What to do when helping feels too hard

by | November 30, 2018

I recently set up a table display for the Millionair Club Charity at a community event, but I wanted to make an impact that would make a real connection to our cause. What I decided to do was set up a tent like you might see on so many of Seattle’s sidewalks. It had the tarps and containers and bags of clothing and cardboard floor mats that are so common to those who are stuck carrying all of their possessions everywhere they go.

I talked to many people at this event, and I watched them as they approached my table.

The vast majority looked at the tent in a passing glance and quickly averted their eyes. Even though this was a controlled setting, and it was clearly a display not actually occupied by someone, people didn’t want to look.

When I made conversation with them, I asked everyone to look at the tent and tell me how it made them feel. Every single person said it made them feel sad and wishing they could do something about it. They didn’t all explicitly say it (though some did), but their eyes expressed shame and helplessness. They felt guilty for not doing more, but they didn’t know what to do about it.

This is not a surprise that people want to do something about homelessness, but I want to emphasize that people are not just angry and disgusted. They feel compassion and guilt, and those two things make the issue very hard to address when it feels so insurmountable. They believe people should not have to live on the street and should have affordable housing, but when I asked how do you pay for affordable housing, most shrugged without a practical answer.

When I proceeded to tell them about Millionair Club’s job program with very low barriers to entry, they relaxed into a state of feeling like, “yeah, okay, that’s a reasonable solution that should work.” I made sure to ask, too, “how do you get a job if you don’t have an address? If you’re not clean? If you’re hungry or can’t afford transportation to get to the job site?”

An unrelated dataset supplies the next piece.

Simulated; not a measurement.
{"formula": "Mo3S4", "space_group": "R-3", "property": "phonon spectrum", "method": {"name": "harmonic phonons by finite displacements in r²SCAN", "program": "The DFT code for the forces and phonopy 4.13 for the interpolation, with our own scripts for the force constants and sums", "known_error": "In our tests on crystals that r²SCAN makes metals without moments, the entropy at 298 K was typically 2% from the measured one and at worst 13% too low (13 crystals), the highest optical frequency at Γ, without any longitudinal shift, typically 4% and at worst 14% (14), and the zone's boundary wasn't tested."}, "notes": ["The force constants are from frozen waves at 4 distinct wavevectors, on a superlattice that is at least 12 Å across.", "The electrons are smeared by 0.15 eV, which weakens any anomaly that comes from the Fermi surface.", "The sums over the modes are given whether or not the crystal survives to each temperature, and leave out anharmonicity, thermal expansion and the electrons' part.", "The k-points can move a metal's low modes far: in our tests a denser mesh raised one by half in one metal, and made a large imaginary one real in another.", "An instability that the Fermi surface causes between the calculated wavevectors could be missed, as could a weak one to a uniform strain.", "The Debye temperature is that of a Debye spectrum with the same mean frequency, and can lie far from the usual one, which rests on the sound waves.", "The dispersion's lines are in the reciprocal axes of the conventional cell, and run from Γ up to the wave that doubles the primitive cell. A point with * is interpolated, which is least sure for the lowest branches, and can make a real mode imaginary.", "Wavevectors q are in the reciprocal axes of the conventional cell."], "values": {"has_imaginary_modes": false, "highest_frequency_cm-1": 407, "optical_frequencies_at_gamma_cm-1": [105, 105, 128, 134, 134, 148, 148, 161, 173, 184, 184, 202, 202, 223, 225, 261, 261, 262, 262, 284, 284, 285, 292, 295, 295, 308, 325, 326, 326, 334, 334, 367, 380, 380, 387, 387, 392, 406, 406], "frequencies_at_zone_boundary_cm-1": {"q = (1/2, 0, 1/2)": [44, 45, 88, 94, 107, 117, 132, 139, 142, 163, 164, 166, 177, 180, 193, 206, 223, 223, 256, 257, 268, 269, 282, 285, 288, 288, 292, 294, 312, 316, 326, 330, 337, 340, 370, 375, 382, 388, 389, 389, 404, 406], "q = (0, 1/2, 1)": [72, 79, 82, 96, 98, 118, 118, 144, 144, 160, 164, 170, 174, 175, 179, 184, 223, 234, 256, 259, 263, 268, 280, 284, 286, 292, 292, 295, 313, 317, 326, 334, 335, 339, 374, 375, 379, 387, 387, 390, 403, 404], "q = (0, 0, 3/2)": [82, 82, 106, 106, 111, 114, 114, 142, 145, 145, 158, 162, 171, 171, 172, 172, 203, 242, 256, 256, 265, 265, 273, 285, 287, 287, 299, 299, 311, 326, 327, 327, 337, 337, 374, 374, 381, 384, 387, 387, 399, 401]}, "dispersion_cm-1": {"(ζ, 0, 0)": {"ζ = 0": [0, 0, 0, 105, 105, 128, 134, 134, 148, 148, 161, 173, 185, 185, 202, 202, 223, 225, 261, 261, 262, 262, 284, 284, 285, 292, 295, 295, 308, 325, 326, 326, 334, 334, 367, 380, 380, 387, 387, 392, 406, 406], "ζ = 3/4*": [62, 76, 83, 95, 107, 120, 131, 138, 153, 155, 156, 164, 173, 175, 180, 195, 211, 241, 254, 256, 267, 271, 279, 284, 288, 288, 293, 297, 311, 320, 326, 330, 338, 340, 373, 376, 378, 387, 388, 389, 402, 403], "ζ = 3/2": [72, 79, 82, 96, 98, 118, 118, 144, 144, 160, 164, 170, 174, 175, 179, 184, 223, 234, 256, 259, 263, 268, 280, 284, 286, 292, 292, 295, 313, 317, 326, 334, 335, 339, 374, 375, 379, 387, 387, 390, 403, 404]}, "(ζ, ζ, 0)": {"ζ = 0": [0, 0, 0, 105, 105, 128, 134, 134, 148, 148, 161, 173, 185, 185, 202, 202, 223, 225, 261, 261, 262, 262, 284, 284, 285, 292, 295, 295, 308, 325, 326, 326, 334, 334, 367, 380, 380, 387, 387, 392, 406, 406], "ζ = 1/3*": [47, 69, 87, 94, 102, 117, 125, 140, 148, 155, 159, 164, 175, 180, 188, 196, 220, 232, 257, 259, 261, 268, 280, 285, 287, 289, 294, 296, 313, 314, 327, 334, 336, 339, 372, 376, 379, 387, 388, 390, 403, 405], "ζ = 1/2": [72, 79, 82, 96, 98, 118, 118, 144, 144, 160, 164, 170, 174, 175, 179, 184, 223, 234, 256, 259, 263, 268, 280, 284, 286, 292, 292, 295, 313, 317, 326, 334, 335, 339, 374, 375, 379, 387, 387, 390, 403, 404]}, "(0, 0, ζ)": {"ζ = 0": [0, 0, 0, 105, 105, 128, 134, 134, 148, 148, 161, 173, 185, 185, 202, 202, 223, 225, 261, 261, 262, 262, 284, 284, 285, 292, 295, 295, 308, 325, 326, 326, 334, 334, 367, 380, 380, 387, 387, 392, 406, 406], "ζ = 3/4*": [54, 54, 93, 103, 103, 124, 124, 128, 156, 163, 163, 165, 176, 176, 194, 194, 213, 242, 253, 253, 274, 274, 281, 286, 286, 287, 293, 293, 311, 324, 324, 328, 338, 338, 370, 378, 378, 388, 388, 389, 403, 405], "ζ = 3/2": [82, 82, 106, 106, 111, 114, 114, 142, 145, 145, 158, 162, 171, 171, 172, 172, 203, 242, 256, 256, 265, 265, 273, 285, 287, 287, 299, 299, 311, 326, 327, 327, 337, 337, 374, 374, 381, 384, 387, 387, 399, 401]}}, "density_of_states": {"bin_width_cm-1": 25, "percent_of_modes": [0, 1, 3, 5, 6, 6, 10, 6, 3, 2, 10, 14, 5, 9, 3, 11, 5]}, "mean_frequency_cm-1": 249, "mean_frequency_by_element_cm-1": {"Mo": 197, "S": 287}, "debye_temperature_of_the_mean_frequency_K": 477, "widest_gap_cm-1": 27, "branch_groups": [{"branches": 18, "range_cm-1": [0, 245], "kinetic_energy_percent": {"Mo": 70, "S": 30}}, {"branches": 10, "range_cm-1": [252, 299], "kinetic_energy_percent": {"S": 73, "Mo": 27}}, {"branches": 6, "range_cm-1": [308, 340], "kinetic_energy_percent": {"S": 76, "Mo": 24}}, {"branches": 6, "range_cm-1": [367, 392], "kinetic_energy_percent": {"S": 86, "Mo": 14}}, {"branches": 2, "range_cm-1": [399, 407], "kinetic_energy_percent": {"S": 85, "Mo": 15}}], "zero_point_energy_meV_per_atom": 46.2, "vibrational_free_energy_meV_per_atom": {"50 K": 46, "100 K": 44, "200 K": 32, "298 K": 10, "600 K": -96, "1000 K": -294}, "vibrational_entropy_J_per_K_mol_atoms": {"50 K": 1.7, "100 K": 6.4, "200 K": 16.8, "298 K": 25.0, "600 K": 41.2, "1000 K": 53.7}, "isochoric_heat_capacity_J_per_K_mol_atoms": {"50 K": 3.7, "100 K": 10.6, "200 K": 18.9, "298 K": 21.8, "600 K": 24.1, "1000 K": 24.6}, "isochoric_specific_heat_at_298_K_J_per_g_K": 0.367, "mean_on_site_force_constant_N_per_m": {"Mo": 268, "S": 172}, "rms_displacement_along_one_axis_at_298_K_Å": {"Mo": 0.075, "S": 0.086}, "rms_displacement_along_one_axis_at_0_K_Å": {"Mo": 0.035, "S": 0.048}, "rms_displacement_by_axis_at_298_K_Å": {"Mo": {"c": 0.075, "perpendicular to c": 0.075}, "S": {"c": 0.084, "perpendicular to c": 0.087}}}, "structure": {"cell": {"a": 9.243, "c": 10.955}, "sites": [["Mo", "18f", 0.0137, 0.1743, 0.3896], ["S", "6c", 0, 0, 0.2206], ["S", "18f", 0.019, 0.3785, 0.2476]], "relaxed_in": "r²SCAN", "starting_structure": "a measured one from the Crystallography Open Database"}, "ground_state": {"method": "r²SCAN", "program": "dft", "energy_above_hull_meV_per_atom": 51, "magnetic_order": "none"}, "notes_on_the_results": {"notes": ["The zone's boundary is listed only where a wave doubles the cell. The softest mode there has 71% of its kinetic energy on Mo and 29% on S."]}, "run_times": {"this_property": ["r²SCAN single point, 64 runs: from 15 s (14 atoms, 432 k-points) to 2.1 min (28 atoms, 216 k-points) on 16 vCPUs, summing to 91 min.", "phonopy, phonon spectrum and thermal properties from given force constants (14 atoms): 2 s on 4 vCPUs (Intel Xeon).", "phonopy, phonon density of states from given force constants (14 atoms): 2 s on 4 vCPUs (Intel Xeon).", "phonopy, phonon dispersion from given force constants (14 atoms): 1 s on 4 vCPUs (Intel Xeon).", "Together these used 24 vCPU-hours."]}}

That helpless feeling crept back onto their faces, but I quickly shared all the resources MCC provides to workers, all at no cost. Meals, showers, laundry, training workshops, bus passes, eye care, affordable housing opportunities, food handler cards, computer lab, and on and on and on. That helpless feeling was replaced with “wow” and “how can I help?” It clicked in that moment that these problems, homelessness, poverty, and unemployment, were not so insurmountable. It was suddenly not so out of their reach to make an actual difference.

What we do at Millionair Club Charity is make success, dignity, and hope attainable for people at their lowest. What you all do is make it possible through your contributions, hiring MCC workers, spreading the word, and volunteering your time and talents. I believe that people truly do want what’s best for their fellow man, but it’s sometimes hard to know how to achieve that. On the matter of homelessness and urban poverty, Millionair Club Charity is a proven model that lets people give back to those in need and know that what they’re doing truly matters.